Cast iron and typically painted off-white, garden cloches sit in stately rows on vegetable plots, their elegant appearance giving the look of tiny glasshouses.
Traditional cast-iron garden cloches, with their pitched roofs, resemble little houses or lanterns, neatly arranged to protect crops in bitter winter weather or to defend brassicas from hungry birds. They can help yield bountiful supplies of salad leaves and herbs in the cooler months.
Early cloches were large, dome-shaped bell jars (their name comes from the French for bell), which were used by market gardeners in France. They were once commonplace in walled kitchen gardens of country houses all around the UK, from Chatsworth to Woolbeding, but fell out of fashion.
Happily for those that love this traditional design, Beth Gregg and her partner Janus Intelmann started manufacturing their own cloches two years ago. They were trying to grow vegetables in their small, exposed back garden in Bath: ‘We wanted something pretty but practical, and Janus remembered cloches he’d seen at Audley End when he visited as a child with his mother,” says Beth. “We looked everywhere and could only find antique versions that were in tatters.” So they started to make their own, starting a company called Claverton Cloches.
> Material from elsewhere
- InGaN2 [Amm2, #38], substitutional Ge on the In site (Ge_In) (site 2 of 3), site fraction 1/8: DFT (PBEsol) calculated maximum gap around the Fermi energy 0.343 eV, calculated E_gap (HOMO-LUMO) 0.000 eV; vs experiment: In0.5Ga0.5N (alloy, wurtzite, P63mc): band gap = 1.75 eV (film, 295 K, optical absorption)
- thallous nitrite [P3121, #152]: DFT-LDA electron effective mass m* 1.01 m_e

Beth soon realised that other people loved the cloches as much as she did. “I set up an Instagram account and posted a couple of photos of the cloches, and a woman contacted us and bought them all. She said we should make more, so we went for it.”
One of their first customers was Alan Titchmarsh, who uses his cloches for his potted snowdrops and early salads. Florist Charlie McCormick’s garden in Dorset is often admired for is neat rows of cloches, some of which are the new versions from Claverton Cloches. Unlike antique cloches that are prone to rusting, these new versions are galvanised and powder coated.
They make their cloches to almost the exact production methods of original Victorian cloches. One thing we noticed was how rusted the antiques were, so we make our with galvanised frames, which are powder coated. They should last for more than a hundred years, says Beth.
“Each cloche takes hours of work,” says Beth. “We hand assemble them when the frame comes in from the foundry, and then cut the horticultural glass to size by hand and putty all 32 pieces in.”
Now they have orders for cloches from around the world, mostly gardeners from Europe and the USA. People have reached out asking for replacement parts for antique cloches, and Beth and Janus are planning to launch a restoration side to the business, as well as supplying parts. They are also planning on launching cloches in different sizes.
At the top of each cloche, where the handle slots in, is a discreet brass plaque. Beth hopes these will be seen by future generations of gardeners.